Since Russia's Feb. 24 invasion of Ukraine and blockade of its Black Sea ports, grain shipments have stalled and more than 20 million tonnes are stuck in silos. Ukraine has warned that it faces a shortage of silos for a new grain crop.

The war has fueled soaring prices for grains, cooking oils, fuel and fertilizer.

Russia and Ukraine account for nearly a third of global wheat supplies. Ukraine is also a major exporter of corn and sunflower oil and Russia a key fertilizer exporter.

"I'm working closely with our European partners to get 20 million tons of grain locked in Ukraine out onto the market to help bring down food prices," Biden told a union convention in Philadelphia. "It can't get out through the Black Sea because it'll get blown out of the water."

Since the start of the conflict, Ukraine and Russia have laid sea mines. Some 84 foreign ships are still stuck in Ukrainian ports - many of which have grain cargoes onboard.

Biden said the United States is working on a plan to get grain out of Ukraine by rail, but noted that Ukrainian railway track gauges are different to those in Europe, so the grain has to be transferred to different trains at the border.

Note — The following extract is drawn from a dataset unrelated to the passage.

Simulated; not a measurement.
{"film": "amorphous In–Ga–Zn oxide (In:Ga:Zn = 1:1:4)", "defect": "an oxygen vacancy", "method": "Plane-wave PAW DFT in VASP 6.6.1, with the potentials In_d, Ga_d_GW, Zn, O and H, at 450 eV, in a periodic amorphous cell of about 72 metal atoms, made self-consistent at the one k-point (¼, ¼, ¼). Each run begins with a rough one in PBEsol, which in a charged cell gives a BRMIX warning, as it starts from neutral atoms. Every run is a single point at a structure that r²SCAN relaxed in our DFT code, in a cell that a learned potential had quenched. A defect's structure is a minimum from a search about one site. It needn't be the lowest there, nor its charge the stable one. The cell has one defect for about 100 O, and a uniform background cancels any charge. Its O are matched to the perfect film's by the least movement, which also names any vacant site, and a distance from the defect is from the nearest of that site and its H. r²SCAN and LAK are meta-GGAs, and HSE06 is a screened hybrid. A hyperfine coupling, as ESR or ENDOR sees it, is between the cell's one unpaired electron and a nucleus, with the atoms at rest, scalar relativity and no spin–orbit coupling. It has an isotropic (Fermi contact) part and a dipolar one, and its principal values include both. The core's polarisation is included for O, and left out for the metals. The nuclear g-factors are 5.586 for ¹H, −0.758 for ¹⁷O, 1.231 for ¹¹⁵In, 1.344 for ⁶⁹Ga and 0.350 for ⁶⁷Zn, from PySCF's table. An atom's spin is that within its own sphere, so the atoms' spins add up to less than one, and H's small sphere holds only about 37% of a neutral H atom's. The spread is the share of the atoms over which the spin lies, by the participation ratio of their spins' sizes. The pattern's standard deviation is that in field of all the ESR lines together, resolved splittings included, from the couplings of all the cell's In, Ga and H, taken as those isotopes, over all directions, at a g of 2 and in a much greater field. It isn't one line's width, and where one nucleus gives most of it, ESR would see separate lines. In, Ga and Zn count as bonded to O within 2.65, 2.35 and 2.5 Å, and to H within 2.45, 2.2 and 2.25, and H to O within 1.3.", "film's_making": "The film is modelled by 6 cubic, periodic and stoichiometric cells of 156 atoms, with no surface and no hydrogen of their own. A learned potential cooled each from a melt, at 10 K/ps from 1,900 to 700 K, at no pressure. 2 more of this film's cells were dropped for beginning to crystallise. r²SCAN relaxed the cells to zero pressure, though a cube keeps a shear stress of about 1 GPa, and aged them: it put a vacancy (neutral, and +2) or a proton at each O, or a hydride beside each metal atom, relaxed, undid that and relaxed again, and kept any form that was over 0.04 eV lower with no O–O or metal–metal bond. A wider search can still find lower ones. A sputtered or ALD film isn't made so, and its structure may differ.", "known_errors": "Such a form is almost never the stable one, and many sites have none. Of our first 600, 99% lay over the mean of the two neighbouring charges in HSE06, and a neutral H atom by 1.7 to 3.0 eV. In eight small radicals in r²SCAN, each element's largest principal values were on average within 3% of those of PySCF with all electrons. In another, whose spin lies in a p orbital of O, r²SCAN's isotropic part there was 50% too large, and HSE06's 4%. At a Zn with spin in its d shell, the core's term that is left out can exceed the isotropic coupling. In six defects' cells in r²SCAN, four k-points moved the largest isotropic coupling by at most 3%, though in three the gap closed, so a larger cell, which wasn't tried, might not hold the electron so. LAK's and HSE06's values are at r²SCAN's structure, and would differ at their own. No second code has repeated a film.", "lab_check": "Against the largest principal values at ten nuclei, of interstitial Zn in ZnSe, H in CaF₂, muonium in MgO and the radicals ZnH, GaO and InO, HSE06's median miss was 5%, with eight within 30%, which passes our bars of 15% and three quarters. r²SCAN's was 5%, and LAK's 6%. But the only Ga and In among them, in GaO and InO, were 46 and 68% too small in HSE06, 30 and 44% in r²SCAN, and 10 and 12% in LAK. We found no measured coupling of a vacancy, or in a film.", "series": "Hyperfine couplings: oxygen vacancies in amorphous In–Ga–Zn oxide (In:Ga:Zn = 1:1:4)", "cell": {"name": "cell 6, site 108", "atoms_with_no_defect": "In12 Ga12 Zn48 O84", "side_Å": 12.51, "film's_density_g/cm³": 5.7}, "charge": "+1", "metals_about_the_vacant_site_in_the_perfect_film": "InZn2", "atoms_within_4_Å_of_the_defect_or_described_below,_by_their_numbers_in_this_cell,_xyz_in_Å": "the vacant site: 0.00 0.00 0.00; Zn 70: -1.45 -0.26 0.97; In 9: -0.21 0.49 -1.84; Zn 45: 0.63 -1.81 0.05; O 101: 1.55 1.55 -1.55; O 135: -0.35 -0.61 2.61; O 111: 2.14 -1.25 1.15; O 151: 1.84 -1.58 -1.47; Zn 29: 1.20 2.61 0.03; O 82: -2.55 1.28 0.93; In 1: 1.58 0.24 2.57; O 127: -1.90 1.64 -2.01; O 79: -2.53 -1.86 0.97; O 76: 2.35 1.87 1.46; O 91: -0.52 3.30 0.49; Zn 27: -2.13 2.73 -0.40; O 116: -0.26 -3.51 -0.12; O 85: 0.02 -0.53 -3.57; Ga 16: 3.29 -1.55 -0.29; Zn 43: -0.89 3.08 2.33", "about_this_form": [], "electrons": "one more than O²⁻, OH⁻, H⁻ and H₂ need", "energy_over_the_mean_of_the_two_neighbouring_charges'_forms_in_HSE06_in_dft,_which_is_positive_if_this_form_is_never_the_stable_one_eV": 0.79, "spin's_spread": {"r²SCAN": 0.079, "LAK": 0.075, "HSE06": 0.068}, "atom_with_the_most_spin_in_its_sphere": {"r²SCAN": "In 9", "LAK": "In 9", "HSE06": "In 9"}, "nuclei,_which_are_any_H_and_the_atoms_with_the_most_spin_or_contact_density": [{"nucleus": "¹¹⁵In of atom 9", "neighbours": "O at 2.02, 2.05 and 2.07 Å; nearest metal Zn at 3.10 Å", "from_the_defect_Å": 1.91, "in_the_perfect_film": "O at 2.01, 2.05, 2.07 and 2.17 Å; nearest metal Zn at 2.96 Å", "moved_from_there_Å": 0.33, "spin_in_s,_p_and_d": {"r²SCAN": "0.039 0.058 0.010", "LAK": "0.040 0.065 0.008", "HSE06": "0.048 0.062 0.010"}, "isotropic_coupling_MHz": {"r²SCAN": 1159, "LAK": 1149, "HSE06": 1287}, "principal_values_MHz": {"r²SCAN": [1092, 1094, 1291], "LAK": [1077, 1078, 1292], "HSE06": [1212, 1214, 1436]}}, {"nucleus": "¹⁷O of atom 127", "neighbours_(and_how_many_O_each_metal_has)": "Zn at 1.91 Å (4 O), Zn at 1.96 Å (4 O), In at 2.05 Å (3 O)", "from_the_defect_Å": 3.22, "in_the_perfect_film": "Zn at 1.92 Å (4 O), Zn at 1.96 Å (4 O), In at 2.05 Å (4 O)", "moved_from_there_Å": 0.11, "spin_in_s,_p_and_d": {"r²SCAN": "0.003 0.088 0.000", "LAK": "0.003 0.087 0.000", "HSE06": "0.003 0.085 0.000"}, "isotropic_coupling_MHz": {"r²SCAN": -23.6, "LAK": -27.0, "HSE06": -21.7}, "principal_values_MHz": {"r²SCAN": [-6.4, -7.0, -57.4], "LAK": [-11.0, -11.6, -58.4], "HSE06": [-4.7, -5.2, -55.0]}}, {"nucleus": "⁶⁷Zn of atom 70", "neighbours": "O at 1.90, 1.93 and 2.01 Å; nearest metal Zn at 2.75 Å", "from_the_defect_Å": 1.76, "in_the_perfect_film": "O at 1.91, 1.92, 1.95 and 2.09 Å; nearest metal Zn at 3.00 Å", "moved_from_there_Å": 0.24, "spin_in_s,_p_and_d": {"r²SCAN": "0.019 0.037 0.012", "LAK": "0.019 0.039 0.012", "HSE06": "0.022 0.040 0.010"}, "isotropic_coupling_MHz": {"r²SCAN": 82, "LAK": 77, "HSE06": 91}, "principal_values_MHz": {"r²SCAN": [73, 75, 98], "LAK": [67, 69, 95], "HSE06": [82, 83, 108]}}, {"nucleus": "¹⁷O of atom 151", "neighbours_(and_how_many_O_each_metal_has)": "Ga at 1.87 Å (4 O), Zn at 1.89 Å (4 O), Zn at 1.96 Å (3 O)", "from_the_defect_Å": 2.84, "in_the_perfect_film": "Ga at 1.82 Å (4 O), Zn at 1.88 Å (4 O), Zn at 1.96 Å (4 O)", "moved_from_there_Å": 0.21, "spin_in_s,_p_and_d": {"r²SCAN": "0.003 0.062 0.000", "LAK": "0.003 0.061 0.000", "HSE06": "0.004 0.060 0.000"}, "isotropic_coupling_MHz": {"r²SCAN": -26.7, "LAK": -29.0, "HSE06": -26.3}, "principal_values_MHz": {"r²SCAN": [-14.6, -14.6, -51.0], "LAK": [-17.8, -17.9, -51.4], "HSE06": [-14.3, -14.5, -50.0]}}, {"nucleus": "⁶⁷Zn of atom 45", "neighbours": "O at 1.92, 1.95 and 1.96 Å; nearest metal Ga at 2.70 Å", "from_the_defect_Å": 1.92, "in_the_perfect_film": "O at 1.92, 1.93, 1.96 and 2.08 Å; nearest metal Ga at 2.75 Å", "moved_from_there_Å": 0.08, "spin_in_s,_p_and_d": {"r²SCAN": "0.009 0.025 0.018", "LAK": "0.008 0.026 0.017", "HSE06": "0.011 0.028 0.014"}, "isotropic_coupling_MHz": {"r²SCAN": 38.0, "LAK": 32.4, "HSE06": 45.6}, "principal_values_MHz": {"r²SCAN": [29.5, 33.5, 51.1], "LAK": [23.3, 27.4, 46.5], "HSE06": [37.2, 40.5, 59.1]}}, {"nucleus": "¹¹⁵In of atom 1", "neighbours": "O at 2.11, 2.11, 2.12, 2.14 and 2.17 Å; nearest metal In at 3.15 Å", "from_the_defect_Å": 3.03, "in_the_perfect_film": "O at 2.07, 2.09, 2.14, 2.23 and 2.28 Å; nearest metal Ga at 3.05 Å", "moved_from_there_Å": 0.18, "spin_in_s,_p_and_d": {"r²SCAN": "-0.001 -0.001 0.000", "LAK": "-0.001 -0.001 0.000", "HSE06": "-0.001 -0.001 0.000"}, "isotropic_coupling_MHz": {"r²SCAN": -22.1, "LAK": -23.1, "HSE06": -21.0}, "principal_values_MHz": {"r²SCAN": [-21.4, -22.1, -22.7], "LAK": [-22.3, -23.0, -24.0], "HSE06": [-20.3, -21.0, -21.6]}}], "ESR_pattern's_standard_deviation_mT": {"whole": {"r²SCAN": 119.4, "LAK": 118.4, "HSE06": 132.5}, "without_the_nucleus_that_adds_most": {"r²SCAN": 3.0, "LAK": 2.8, "HSE06": 2.7}}, "run_times": ["r²SCAN single point with spin, and hyperfine couplings, in VASP (155 atoms): 1,507 s on 16 vCPUs (AMD EPYC).", "LAK single point with spin, and hyperfine couplings, in VASP (155 atoms): 1,573 s on 16 vCPUs (Intel Xeon).", "HSE06 single point with spin, and hyperfine couplings, in VASP (155 atoms): 3,744 s on 32 vCPUs (Intel Xeon)."]}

"So we're going to build silos, temporary silos, on the borders of Ukraine, including in Poland," Biden said.

He said the grain could be transferred from those Ukrainian railway cars into the new silos, and then on to Europe freight cars to "get it out to the ocean and get it across the world."

"But it's taking time," he said.

Ukraine's agriculture ministry said on Tuesday that European countries were considering providing temporary silos to "preserve the harvest and secure future grain supplies to world markets," but gave no further details.

Ukraine has said the best way to get its grain exports moving again quickly is through Black Sea shipments.

U.N. Secretary-General Antonio Guterres is trying to broker what he calls a "package deal" to resume both Ukrainian Black Sea exports and Russian food and fertilizer exports, which Moscow says had been impacted by western sanctions. The U.N. has so far described talks with Russia as "constructive."